The Undiscovered Country was the last Star Trek film to focus on the entire cast of the original show. However, it is not an entirely celebratory farewell. Instead, it’s a movie that makes a valid and convincing argument for the need to move on, for characters like Kirk and Spock to get out of history’s way and to surrender the stage to Star Trek: The Next Generation. It’s an introspective (and occasionally even acerbic) rejection of nostalgia that is particularly hard to imagine today, particularly in the era of films like Star Wars: Episode IX – The Rise of Skywalker.

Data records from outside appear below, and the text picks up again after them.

O 3.7 9.498 11.934
Zn 7.859 6.509 12.169
O 2.107 1.284 12.294
In 4.472 7.503 12.305
Zn 5.62 10.296 12.272
O 10.836 4.115 12.414
O 5.414 1.119 12.64
O 7.987 4.623 12.619
O 2.827 4.108 12.772
O 6.193 8.6 12.874
O 10.064 1.493 13.343
Ga 9.995 8.992 13.312
Ga 0.875 1.423 13.597
O 8.726 7.632 13.597
In 2.557 9.54 13.667
O 0.687 8.464 13.817
O 1.039 5.744 13.983
O 3.447 7.625 14.046
O 5.548 3.717 14.088
Al 7.24 4.175 14.11
Al 0.179 4.258 14.092
Ga 5.972 1.823 14.201
Zn 3.769 4.338 14.325
O 7.708 2.511 14.501
O 1.439 0.003 14.635
In 7.236 8.783 14.6
O 1.145 2.913 14.664
O 6.807 10.81 14.813
O 9.519 9.981 14.863
Al 0.842 7.123 14.963
In 9.127 1.124 15.185
O 9.9 4.489 15.288
O 7.351 5.563 15.323
Al 9.047 5.936 15.81
O 3.171 9.434 15.806
O 5.189 1.53 15.919
O 4.119 5.821 15.865
O 10.254 7.243 15.897
Al 3.682 7.685 15.852
O 5.781 7.697 15.98
O 3.116 3.566 16.265
Al 5.814 5.887 16.297
O 1.992 6.921 16.27
Al 9.873 8.97 16.304
Al 1.893 10.546 16.322
Al 6.303 0.259 16.419
Al 1.428 2.641 16.38
O 10.537 2.106 16.591
Al 2.552 5.269 16.723
O 8.163 8.648 16.695
O 2.16 1.177 16.948
Al 4.57 2.813 16.942
O 7.826 1.002 16.975
Al 10.202 3.778 17.031
O 5.818 4.094 16.974
O 0.367 9.7 17.002
O 0.927 4.324 17.114
Al 6.595 8.42 17.445
O 5.611 9.951 17.371
O 8.889 4.968 17.452
Al 7.236 4.506 17.852
O 4.016 7.802 17.912
O 6.657 6.202 18.04
Al 4.159 9.5 18.291
O 2.616 10.277 18.258
O 4.255 2.065 18.511
O 2.777 5.36 18.505
Al 7.869 1.395 18.65
Al 0.927 9.573 18.723
Al 2.583 1.146 18.769
O 10.124 3.364 18.898
O 1.516 2.595 18.951
O 7.489 3.196 19.028
Al 1.402 4.372 19.095
Al 2.968 7.011 19.074
O 1.473 7.935 19.223
O 6.82 8.522 19.214
O 6.438 0.623 19.272
O 9.335 0.866 19.42
Al 10.914 1.829 19.412
O 10.223 8.953 19.351
O 0.768 0.205 19.544
O 0.146 5.63 19.46
Al 9.592 4.851 19.703
Al 7.148 6.868 19.678
H 6.883 3.14 19.842
O 8.798 6.399 19.937
Al 10.851 7.343 19.901
Al 5.011 1.505 20.048
O 4.543 9.592 20.044
Al 9.472 10.281 20.24
Al 6.31 9.98 20.303
O 3.308 0.941 20.494
O 3.592 6.738 20.736
O 6.054 6.134 20.875
O 5.957 2.931 20.999
O 1.87 4.344 20.971
O 7.939 10.181 21.027
O 0.317 1.964 21.239
H 9.568 3.14 21.287
Al 0.878 0.228 21.445
O 9.33 4.078 21.361
O 5.563 0.422 21.477
O 1.994 9.843 21.485
Al 3.739 10.419 21.498
O 0.257 7.333 21.615
Al 5.866 4.587 21.719
O 10.364 10.39 21.714
Al 2.909 5.507 21.776
Al 4.971 7.462 21.791
O 6.206 8.715 21.888
Al 1.295 3.102 22.096
Al 6.47 1.678 22.386
O 4.224 4.502 22.425
Al 1.738 8.26 22.406
O 3.611 8.473 22.592
Al 7.531 9.572 22.63
O 8.104 2.262 22.835
Al 0.262 5.924 22.769
O 7.063 4.837 22.996
O 1.982 6.388 22.978
O 2.568 2.403 23.131
Al 8.706 4.142 23.106
O 0.451 4.138 23.248
O 3.901 10.948 23.302
O 0.903 0.38 23.379
O 9.607 5.943 23.4
O 8.95 8.897 23.41
Al 10.431 10.002 23.412
O 5.084 6.71 23.529
O 6.995 0.05 23.597
O 5.486 2.35 23.71
Al 3.989 3.266 23.675
O 0.706 8.781 23.832
Al 2.513 0.774 23.915
Al 4.093 8.04 24.248
Al 8.331 1.245 24.295
Al 6.429 5.87 24.319
Al 9.141 7.375 24.329
Al 5.323 10.875 24.391
O 9.75 0.247 24.585
O 9.287 3.582 24.691
O 7.472 7.187 24.845
O 5.357 9.164 24.808
Al 0.025 3.767 24.993
O 2.758 8.019 25.335
Al 0.401 0.524 25.439
O 3.928 3.36 25.402
O 2.197 0.486 25.572
O 6.419 4.694 25.597
Al 0.945 8.335 25.613
O 7.375 1.768 25.668
Al 5.593 2.514 25.695
O 10.219 7.635 25.674
O 5.006 0.805 25.818
O 0.319 2.245 25.858
O 0.997 4.879 25.927
Al 6.505 8.318 25.873

A periodic cell (Al52Ga10H2In30O157Zn20, charge +2), relaxed in HSE06:
271
Lattice="11 0 0 0 11 0 0 0 26.1985" pbc="T T T"
O 0.286 10.017 0.204
In 8.175 3.544 0.325
O 7.598 9.533 0.303
O 5.392 7.168 0.368
In 2.525 3.706 0.712
Zn 3.596 0.302 0.759
O 9.234 5.096 1.026
Ga 5.675 5.304 1.028
O 5.971 3.225 1.109
In 3.397 7.442 1.139
O 1.272 7.688 1.135
In 9.42 9.017 1.099
Zn 7.51 0.406 1.162
O 3.812 5.215 1.421
In 0.086 5.953 1.432
O 9.005 2.123 1.626
Zn 10.929 2.312 1.633
O 3.244 9.647 1.752
O 3.266 1.998 1.913
Zn 1.306 9.742 1.967
O 0.947 3.883 2.256
O 5.967 0.161 2.382
O 9.469 7.416 2.388
O 0.816 0.743 2.603
O 8.861 10.494 2.55
In 5.353 2.104 2.743
Zn 8.43 5.685 2.712
O 6.496 5.758 2.676
O 3.904 7.239 3.16
Zn 4.122 5.155 3.433
Ga 2.323 1.498 3.482
Zn 8.843 2.691 3.502
Ga 10.277 0.011 3.619
O 0.57 6.439 3.594
O 0.218 9.383 3.634
In 4.211 9.401 3.609
O 7.149 1.957 3.962
O 9.409 4.465 3.996
O 4.752 3.492 4.135
Ga 10.201 7.666 4.11
O 6.106 8.927 4.18
In 7.203 10.699 4.197
O 3.543 0.328 4.272
In 0.627 4.37 4.313
Zn 2.3 7.05 4.324
O 10.017 1.506 4.594
In 6.421 6.908 4.585
O 2.65 5.215 4.819
O 1.762 2.541 4.89
O 8.529 7.14 4.981
O 2.909 8.664 5.229
Zn 1.156 9.445 5.403
O 8.876 10.196 5.512
In 6.287 2.899 5.606
O 6.846 5.004 5.648
O 10.827 8.053 5.883
Zn 4.326 0.501 6.049
O 6.356 0.487 6.018
In 8.945 4.96 6.052
O 5.136 6.923 6.244
In 3.079 3.882 6.257
O 0.09 4.842 6.269
In 9.13 1.071 6.48
Zn 1.155 1.569 6.547
O 4.499 2.39 6.592
O 8.086 2.959 6.751
In 8.892 8.405 6.82
O 1.138 10.637 6.867
Zn 0.355 6.548 7.087
In 3.875 8.237 7.122
Zn 5.847 5.467 7.296
O 10.58 2.052 7.481
O 9.331 6.399 7.626
O 4.319 10.267 7.59
O 2.111 2.802 7.772
O 1.771 7.745 7.863
O 7.181 8.74 7.928
In 6.44 10.751 8.022
O 4.153 4.699 8.06
Ga 0.923 9.456 8.232
O 8.364 0.554 8.402
In 4.004 2.507 8.693
O 10.171 9.121 8.772
O 5.958 1.706 8.93
In 7.773 2.781 8.855
O 6.806 4.823 8.9
In 0.344 2.995 9.117
Zn 8.623 5.589 9.245
O 4.387 7.992 9.195
O 9.419 3.84 9.736
Zn 2.229 7.508 9.822
In 6.548 8.104 9.818
O 1.829 9.622 9.836
In 3.967 10.061 9.844
O 3.297 1.016 9.95
In 4.767 5.222 10.021
In 9.255 0.105 10.208
O 6.083 10.127 10.184
O 10.891 1.289 10.333
Ga 10.116 8.061 10.334
O 1.755 3.779 10.403
O 8.473 7.194 10.401
Zn 1.55 0.437 10.649
O 0.482 6.915 10.637
O 4.573 3.267 10.694
Zn 5.936 1.684 10.921
O 7.964 1.705 10.908
O 3.172 6.329 11.043
O 5.977 6.495 11.119
O 9.82 9.516 11.521
Ga 2.946 2.844 11.563
In 9.199 3.005 11.912
In 1.372 5.352 11.85
O 3.746 9.504 11.999
Zn 7.825 6.457 12.164
O 2.117 1.354 12.291
In 4.472 7.453 12.292
O 10.806 4.042 12.495
O 5.352 1.186 12.663
O 7.962 4.602 12.698
O 6.235 8.492 12.746
Zn 5.567 10.297 12.699
O 2.883 4.169 12.83
O 10.062 1.449 13.327
Ga 9.95 8.966 13.301
O 8.723 7.58 13.536
Ga 0.885 1.458 13.607
O 0.654 8.404 13.75
In 2.504 9.457 13.655
O 0.92 5.696 14.028
O 3.424 7.534 14.025
Ga 5.906 1.972 14.187
Al 0.031 4.225 14.211
O 5.6 3.829 14.252
Al 7.361 4.19 14.279
Zn 3.772 4.441 14.413
O 7.706 2.433 14.45
In 7.171 8.561 14.585
O 6.404 10.502 14.636
O 1.392 10.964 14.561
O 1.044 2.897 14.745
O 9.445 9.947 14.817
Al 0.794 7.114 14.963
In 9.187 1.11 15.204
O 9.661 4.428 15.326
O 7.339 5.59 15.449
O 3.115 9.393 15.742
O 5.281 1.567 15.928
O 4.073 5.788 15.936
O 10.249 7.274 15.876
Al 3.659 7.641 15.858
Al 9.035 5.981 15.992
O 5.677 7.656 15.957
O 1.952 6.908 16.25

You can read the piece here, or click the picture below.

3 Responses

  1. The scene I always find the most is the one after Gorkon is assassinated and Kirk instantly signals the surrender of the Enterprise rather than mix it up with the Klingons over, what he presumes to be, a tragic misunderstanding of his crew as being responsible.

    It’s the first real indication we see from Kirk that, despite his obstinance and long-held prejudices, knows that this historic peace is much bigger than his ego or hurt feelings. He knows the moment is much larger than himself and does the unthinkable – surrenders his ship to the Klingons. Something that the old swashbuckling Kirk of yore would never entertain.

  2. Really good text. I do really like a lot your book about the movies from Nolan, I have even got a paperback one on Brazilian Amazon site. This is something I would really enjoy: a new book from you writing about the Star Trek movies 🙂 I have already suggested one to the movies from Michael Mann. And I would really love to see one published with your texts about Millennium (1996-99).